(Task prompt): An identical reprint of the entire listing below is expected.

(Dataset extract):
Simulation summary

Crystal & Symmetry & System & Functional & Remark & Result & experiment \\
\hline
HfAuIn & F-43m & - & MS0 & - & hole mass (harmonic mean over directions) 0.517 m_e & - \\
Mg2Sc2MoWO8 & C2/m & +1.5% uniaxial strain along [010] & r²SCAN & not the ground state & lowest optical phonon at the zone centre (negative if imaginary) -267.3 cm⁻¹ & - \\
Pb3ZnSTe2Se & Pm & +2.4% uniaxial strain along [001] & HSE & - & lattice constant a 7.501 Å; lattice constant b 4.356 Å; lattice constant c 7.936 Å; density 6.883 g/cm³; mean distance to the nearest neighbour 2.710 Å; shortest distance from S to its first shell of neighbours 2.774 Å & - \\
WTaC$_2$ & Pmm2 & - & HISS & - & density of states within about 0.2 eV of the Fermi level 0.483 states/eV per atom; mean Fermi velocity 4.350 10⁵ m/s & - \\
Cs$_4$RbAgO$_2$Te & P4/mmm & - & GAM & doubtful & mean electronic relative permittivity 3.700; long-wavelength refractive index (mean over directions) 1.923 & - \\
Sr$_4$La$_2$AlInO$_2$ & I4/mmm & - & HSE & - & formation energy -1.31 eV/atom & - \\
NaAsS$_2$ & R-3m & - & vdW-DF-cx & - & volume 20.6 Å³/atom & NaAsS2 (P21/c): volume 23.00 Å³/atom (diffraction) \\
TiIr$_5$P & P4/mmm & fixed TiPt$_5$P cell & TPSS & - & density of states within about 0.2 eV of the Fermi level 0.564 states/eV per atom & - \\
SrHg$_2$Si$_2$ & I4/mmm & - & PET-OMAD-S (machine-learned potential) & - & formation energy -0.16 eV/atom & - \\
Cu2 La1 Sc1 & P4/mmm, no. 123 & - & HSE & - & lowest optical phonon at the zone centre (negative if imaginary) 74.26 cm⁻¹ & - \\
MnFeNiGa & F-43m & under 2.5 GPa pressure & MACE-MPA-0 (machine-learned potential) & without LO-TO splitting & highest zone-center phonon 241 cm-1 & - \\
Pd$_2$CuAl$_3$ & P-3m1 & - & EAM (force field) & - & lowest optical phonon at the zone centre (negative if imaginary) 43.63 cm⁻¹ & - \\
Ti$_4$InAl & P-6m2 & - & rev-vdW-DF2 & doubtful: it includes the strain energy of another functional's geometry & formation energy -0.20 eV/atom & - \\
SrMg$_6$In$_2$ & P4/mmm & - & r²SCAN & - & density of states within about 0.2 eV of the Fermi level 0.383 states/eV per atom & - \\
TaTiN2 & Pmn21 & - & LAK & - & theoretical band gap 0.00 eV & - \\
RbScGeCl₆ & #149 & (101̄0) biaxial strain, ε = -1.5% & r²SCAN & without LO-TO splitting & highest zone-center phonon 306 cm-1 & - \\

(Problem solution):
Simulation summary

Crystal & Symmetry & System & Functional & Remark & Result & experiment \\
\hline
HfAuIn & F-43m & - & MS0 & - & hole mass (harmonic mean over directions) 0.517 m_e & - \\
Mg2Sc2MoWO8 & C2/m & +1.5% uniaxial strain along [010] & r²SCAN & not the ground state & lowest optical phonon at the zone centre (negative if imaginary) -267.3 cm⁻¹ & - \\
Pb3ZnSTe2Se & Pm & +2.4% uniaxial strain along [001] & HSE & - & lattice constant a 7.501 Å; lattice constant b 4.356 Å; lattice constant c 7.936 Å; density 6.883 g/cm³; mean distance to the nearest neighbour 2.710 Å; shortest distance from S to its first shell of neighbours 2.774 Å & - \\
WTaC$_2$ & Pmm2 & - & HISS & - & density of states within about 0.2 eV of the Fermi level 0.483 states/eV per atom; mean Fermi velocity 4.350 10⁵ m/s & - \\
Cs$_4$RbAgO$_2$Te & P4/mmm & - & GAM & doubtful & mean electronic relative permittivity 3.700; long-wavelength refractive index (mean over directions) 1.923 & - \\
Sr$_4$La$_2$AlInO$_2$ & I4/mmm & - & HSE & - & formation energy -1.31 eV/atom & - \\
NaAsS$_2$ & R-3m & - & vdW-DF-cx & - & volume 20.6 Å³/atom & NaAsS2 (P21/c): volume 23.00 Å³/atom (diffraction) \\
TiIr$_5$P & P4/mmm & fixed TiPt$_5$P cell & TPSS & - & density of states within about 0.2 eV of the Fermi level 0.564 states/eV per atom & - \\
SrHg$_2$Si$_2$ & I4/mmm & - & PET-OMAD-S (machine-learned potential) & - & formation energy -0.16 eV/atom & - \\
Cu2 La1 Sc1 & P4/mmm, no. 123 & - & HSE & - & lowest optical phonon at the zone centre (negative if imaginary) 74.26 cm⁻¹ & - \\
MnFeNiGa & F-43m & under 2.5 GPa pressure & MACE-MPA-0 (machine-learned potential) & without LO-TO splitting & highest zone-center phonon 241 cm-1 & - \\
Pd$_2$CuAl$_3$ & P-3m1 & - & EAM (force field) & - & lowest optical phonon at the zone centre (negative if imaginary) 43.63 cm⁻¹ & - \\
Ti$_4$InAl & P-6m2 & - & rev-vdW-DF2 & doubtful: it includes the strain energy of another functional's geometry & formation energy -0.20 eV/atom & - \\
SrMg$_6$In$_2$ & P4/mmm & - & r²SCAN & - & density of states within about 0.2 eV of the Fermi level 0.383 states/eV per atom & - \\
TaTiN2 & Pmn21 & - & LAK & - & theoretical band gap 0.00 eV & - \\
RbScGeCl₆ & #149 & (101̄0) biaxial strain, ε = -1.5% & r²SCAN & without LO-TO splitting & highest zone-center phonon 306 cm-1 & - \\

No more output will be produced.